The new Beastie Boys CD is "To the 5 Boroughs" (Capitol), a loosely organized tribute to New York City. This is an insular album, produced by the Boys themselves, who stitched together an appealing series of trebly, squelchy beats that update (slightly) the sound of 1980's electro. But the album also includes some of the worst Beastie Boys songs so far, and it was responsible for most of Saturday's low points. "Right Right Now Now" was one of them: a hackneyed, flat-footed protest rap, with the members chanting, "We gotta get it going on/Before it's too far gone/We gotta work together, it's been too long."

The new LL Cool J album is "The DEFinition" (Island Def Jam).
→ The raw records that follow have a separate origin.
Relaxed structures: P42/nmc HfO2(100) on Fddd BaAu2P4(001)

3 cells of HfO2(100) on 2 of BaAu2P4(001), with [011] along [100]; the film is strained by +4.4% and +0.8% in the plane and −2.0% along its normal. The learned potential PET-MAD placed the film on the substrate, for up to three pairs of terminations. DFT then relaxed up to 6 Å on each side of the interface, with the rest of the substrate held and the rest of the film rigid, and the same atoms of each slab alone.

The interface (20 Au, 10 Ba, 33 Hf, 66 O and 40 P atoms), relaxed in r2SCAN+rVV10:
169
Lattice="-3.8524 5.2573 0 -7.1747 -5.2573 0 0 0 60.48" pbc="T T F"
Au -11.014 -0.011 7.423
Au -5.5 -0.011 7.423
P -7.302 -2.954 7.627
P -5.344 -2.332 7.605
P -5.641 2.303 7.627
P -3.683 2.925 7.605
Ba -8.258 -0.003 9.217
Ba -2.744 -0.003 9.217
P -6.936 -3.549 10.97
P -5.746 -1.706 10.97
P -5.275 1.708 10.97
P -4.085 3.551 10.97
Au -9.098 -2.628 11.12
Au -7.436 2.629 11.12
Au -8.27 0 12.826
Au -2.757 0 12.826
P -6.584 -4.333 13.007
P -6.104 -0.924 13.007
P -4.923 0.924 13.007
P -4.443 4.333 13.007
Ba -3.587 -2.629 14.718
Ba -1.926 2.629 14.718
P -6.573 -0.285 16.429
P -1.059 -0.285 16.429
P -9.968 0.285 16.429
P -4.454 0.285 16.429
Au -6.344 -2.629 16.61
Au -4.683 2.629 16.61
Au -3.587 -2.629 18.292
Au -1.926 2.629 18.292
P -9.329 -0.285 18.472
P -3.816 -0.285 18.472
P -7.211 0.285 18.472
P -1.698 0.285 18.472
Ba -6.344 -2.629 20.184
Ba -4.683 2.629 20.184
P -8.861 -0.924 21.895
P -3.348 -0.924 21.895
P -7.679 0.924 21.895
P -2.166 0.924 21.895
Au -5.514 0 22.076
Au 0 0 22.076
Au -6.344 -2.629 23.757
Au -4.683 2.629 23.757
P -8.51 -1.705 23.938
P -2.996 -1.705 23.938
P -8.031 1.704 23.938
P -2.517 1.704 23.938
Ba -5.514 0 25.649
Ba 0 0 25.649
P -4.647 -2.914 27.36
P -8.042 -2.344 27.36
P -2.985 2.344 27.36
P -6.381 2.914 27.36
Au -8.27 0 27.541
Au -2.757 0 27.541
Au -0.124 0.056 29.206
Au -5.421 0.04 29.282
P -7.302 -2.874 29.352
P -5.213 -2.279 29.379
P -3.79 2.994 29.372
P -5.854 2.342 29.456
Ba -8.413 0.188 30.886
P -3.153 2.861 31.534
Au -8.014 -2.854 31.733
Au -6.279 1.503 32.748
P -3.945 1.291 32.791
P -4.426 -2.451 32.993
Ba -1.552 -0.683 33.035
P -6.328 -3.552 33.155
O -4.034 -1.911 34.491
O -1.604 0.689 35.322
O -5.118 3.214 35.349
Hf -6.951 1.782 35.527
Hf -7.101 -3.389 35.593
O -5.114 0.686 35.598
Hf -3.39 1.873 35.609
O -8.72 -2.013 35.664
O -8.855 1.029 35.662
Hf -1.49 -0.81 36.946
O -6.425 -2.163 37.067
O -3.304 -2.14 37.067
Hf -8.93 -0.519 37.059
O -6.966 -4.811 37.182
Hf -5.117 -0.472 37.304
O -7.006 0.412 37.28
O -3.187 0.503 37.282
O -3.511 3.131 37.259
O -8.673 -1.523 38.865
O -5.132 1.083 38.885
Hf -7.004 2.119 38.946
O -5.435 3.771 38.894
Hf -6.762 -3.14 38.951
O -4.965 -1.572 39.023
O -8.845 1.107 38.953
Hf -3.19 2.042 38.987
O -1.401 1.194 39.137
O -6.782 -4.747 40.687
O -6.846 -2.107 40.687
O -3.17 -2.107 40.687
Hf -8.814 -0.479 40.687
Hf -5.138 -0.479 40.687
Hf -1.463 -0.479 40.687
O -6.958 0.51 40.687
O -3.283 0.51 40.687
O -3.347 3.15 40.687
Hf -6.766 -3.16 42.434
O -8.735 -1.532 42.433
O -5.059 -1.532 42.433
O -8.798 1.108 42.433
O -5.122 1.109 42.433
O -1.447 1.109 42.433
Hf -6.943 2.097 42.434
Hf -3.267 2.097 42.434
O -5.236 3.726 42.433
O -6.782 -4.747 44.179
O -6.846 -2.107 44.18
O -3.17 -2.107 44.18
Hf -8.814 -0.479 44.18
Hf -5.138 -0.479 44.18
Hf -1.463 -0.479 44.18
O -6.958 0.51 44.179
O -3.283 0.51 44.179
O -3.347 3.15 44.18
Hf -6.766 -3.16 45.926
O -8.735 -1.532 45.926
O -5.059 -1.532 45.926
O -8.798 1.108 45.925
O -5.122 1.109 45.925
O -1.447 1.109 45.925
Hf -6.943 2.097 45.926
Hf -3.267 2.097 45.926
O -5.236 3.726 45.926
O -6.782 -4.747 47.672
O -6.846 -2.107 47.672
O -3.17 -2.107 47.672
Hf -8.814 -0.479 47.672
Hf -5.138 -0.479 47.672
Hf -1.463 -0.479 47.672
O -6.958 0.51 47.672
O -3.283 0.51 47.672
O -3.347 3.15 47.672
Hf -6.683 -3.212 49.317
O -8.744 1.155 49.308
O -5.068 1.155 49.308
O -1.392 1.155 49.308
Hf -6.86 2.045 49.317
Hf -3.184 2.045 49.317
O -8.86 -1.478 49.48
O -5.185 -1.478 49.48
O -5.361 3.779 49.48
O -6.981 -2.359 51.179
O -3.306 -2.359 51.179
O -3.482 2.898 51.179
O -10.558 0.229 51.261
O -6.883 0.229 51.261
O -3.207 0.229 51.261
Hf -8.736 -0.868 51.48
Hf -5.06 -0.868 51.48
Hf -1.385 -0.868 51.48
Hf -6.699 -3.572 52.717
Hf -6.876 1.686 52.717
Hf -3.2 1.686 52.717
O -8.889 -2.112 53.031
O -5.213 -2.112 53.031
O -8.727 0.675 52.998
O -5.052 0.675 52.998
O -1.376 0.675 52.998
O -5.39 3.145 53.031

The strained slab of P42/nmc HfO2(100) alone (33 Hf and 66 O atoms), relaxed in r2SCAN+rVV10:
99
Lattice="-3.8524 5.2573 0 -7.1747 -5.2573 0 0 0 32" pbc="T T F"
O -9.032 -2.093 7.133
O -5.011 -2.235 7.235
O -8.693 0.574 7.21
O -5.136 0.611 7.185
O -1.332 0.7 7.274
O -5.198 3.078 7.282
Hf -6.64 -3.671 7.505
Hf -6.923 1.692 7.545
Hf -3.325 1.786 7.515
Hf -8.727 -0.931 8.726
Hf -5.049 -0.862 8.715
Hf -1.39 -0.819 8.779
O -6.953 -2.328 8.943
O -3.246 0.274 8.936
O -10.505 0.255 9.014
O -6.892 0.284 9.018
O -3.202 -2.281 9.054
O -3.399 2.957 9.104
O -5.185 -1.445 10.712
O -8.742 -1.486 10.756
O -5.31 3.799 10.756
Hf -6.682 -3.163 10.882
O -8.734 1.21 10.944
O -5.037 1.181 10.937
O -1.367 1.15 10.871
Hf -3.16 2.049 10.92
Hf -6.838 2.052 10.902
O -6.747 -4.725 12.545
O -6.811 -2.085 12.545
O -3.136 -2.085 12.545
Hf -8.779 -0.457 12.546
Hf -5.104 -0.457 12.546
Hf -1.428 -0.457 12.546
O -6.923 0.532 12.545
O -3.248 0.532 12.545
O -3.312 3.172 12.545
Hf -6.731 -3.138 14.292
O -8.7 -1.51 14.291
O -5.024 -1.51 14.291
O -8.764 1.131 14.291
O -5.088 1.131 14.291
O -1.412 1.131 14.291
Hf -6.908 2.119 14.292
Hf -3.232 2.119 14.292
O -5.201 3.748 14.291
O -6.747 -4.725 16.038
O -6.811 -2.085 16.038
O -3.136 -2.085 16.038
Hf -8.779 -0.457 16.038
Hf -5.104 -0.457 16.038
Hf -1.428 -0.457 16.038
O -6.923 0.532 16.038
O -3.248 0.532 16.038
O -3.312 3.172 16.038
Hf -6.731 -3.138 17.785
O -8.7 -1.51 17.784
O -5.024 -1.51 17.784
O -8.764 1.131 17.784
O -5.088 1.131 17.784
O -1.412 1.131 17.784
Hf -6.908 2.119 17.785
Hf -3.232 2.119 17.785
O -5.201 3.748 17.784
O -6.747 -4.725 19.53
O -6.811 -2.085 19.531
O -3.136 -2.085 19.531
Hf -8.779 -0.457 19.531
Hf -5.104 -0.457 19.531
Hf -1.428 -0.457 19.531
O -6.923 0.532 19.53
O -3.248 0.532 19.53
O -3.312 3.172 19.531
Hf -6.648 -3.19 21.175
O -8.709 1.177 21.167
O -5.033 1.177 21.167
O -1.358 1.177 21.167
Hf -6.825 2.067 21.175
Hf -3.149 2.067 21.175
O -8.826 -1.456 21.339
O -5.15 -1.456 21.339
O -5.327 3.801 21.339
O -6.947 -2.337 23.038
O -3.271 -2.337 23.038
O -3.448 2.92 23.038
O -10.524 0.251 23.119
O -6.848 0.251 23.119
O -3.172 0.251 23.119
Hf -8.701 -0.845 23.338
Hf -5.026 -0.845 23.338
Hf -1.35 -0.845 23.338
Hf -6.664 -3.55 24.576
Hf -6.841 1.708 24.576
Hf -3.165 1.708 24.576
O -8.854 -2.09 24.889
O -5.179 -2.09 24.889
O -8.693 0.697 24.857
O -5.017 0.697 24.857
O -1.341 0.698 24.857
O -5.355 3.168 24.889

Six of the disc's 11 tracks were produced by Timbaland, hip-hop's most inventive beatmaker, who gives the rapper a series of rubbery, squiggly rhythms to bounce rhymes against. LL has never had anything in particular to say, but he knows that a propulsive track and an appealing voice can bring even the rotest boast to life. And unlike the Beastie Boys, he sees no shame in collaborating with whoever's hot: one of the album's best songs is "I'm About to Get Her," an at-the-club duet with R. Kelly.

Both acts seemed to view hip-hop as some mutant form of athletics. But whereas LL Cool J prowled the stage alone, like a star player, the Beastie Boys worked like a scrappy pick-up team, throwing rhymes back and forth, adjusting one another's outfits and paying tribute to their D.J., Mixmaster Mike. In the years since their brash debut, the Beastie Boys have redefined themselves as hip-hop's most humble group, so instead of praising themselves, they praise their D.J.

Throughout the 1990's, the Beastie Boys went out of their way to disavow the rowdy lechery that used to be their trademark: a group that once performed alongside women in cages became a group that condemned "disrespect to women." And yet the Beastie Boys still inhabit a boys-oriented universe: their songs evoke the era before rappers learned how to write love songs, and their concerts still rely on a cleaned-up variant of the old, just-us-guys camaraderie.

Saturday's show was one of the only hip-hop shows where the "homeboys" make more noise than the "ladies."

It's just the opposite for LL Cool J, who built his target demographic right into his stage name, which stands for "Ladies Love Cool James." He wrote one of the first-ever hip-hop ballads, "I Need Love," and he knows that female fans still pay his bills; there was a huge cheer for his brilliant, slithery old slow jam, "Hey Lover" (with Boyz II Men) and for his delicious new thug-love ballad, "Hush." Maybe men love to laugh at his wildly outdated posing: his exaggerated lip-licking, his irony-free flexing, his oops-I-missed-my mouth water-bottle routine. But at an LL Cool J show, men are little more than chaperones, and if any women objected to his throwing-out-roses routine, they didn't show it.

The Beastie Boys' strategy is easy to admire: their act (in which tag-team rhyme sessions alternated with full-band jams) is good-natured, energetic and slightly off-kilter. For them, hip-hop means doing exactly what you want: they screened a videotaped request from Chris Rock for the 1986 classics "Slow and Low" and "Girls," then pointedly declined to fulfill it.

LL Cool J carries on a different - but just as noble - hip-hop tradition. One of his most famous lines is, "Don't call it a comeback," and his career has been driven by a sometimes-frantic determination to stay near the top of the heap. He looked oddly vulnerable on that Radio City Music Hall stage, shirtless and breathing hard, all too aware that the sound of those screaming women was the only thing holding him up.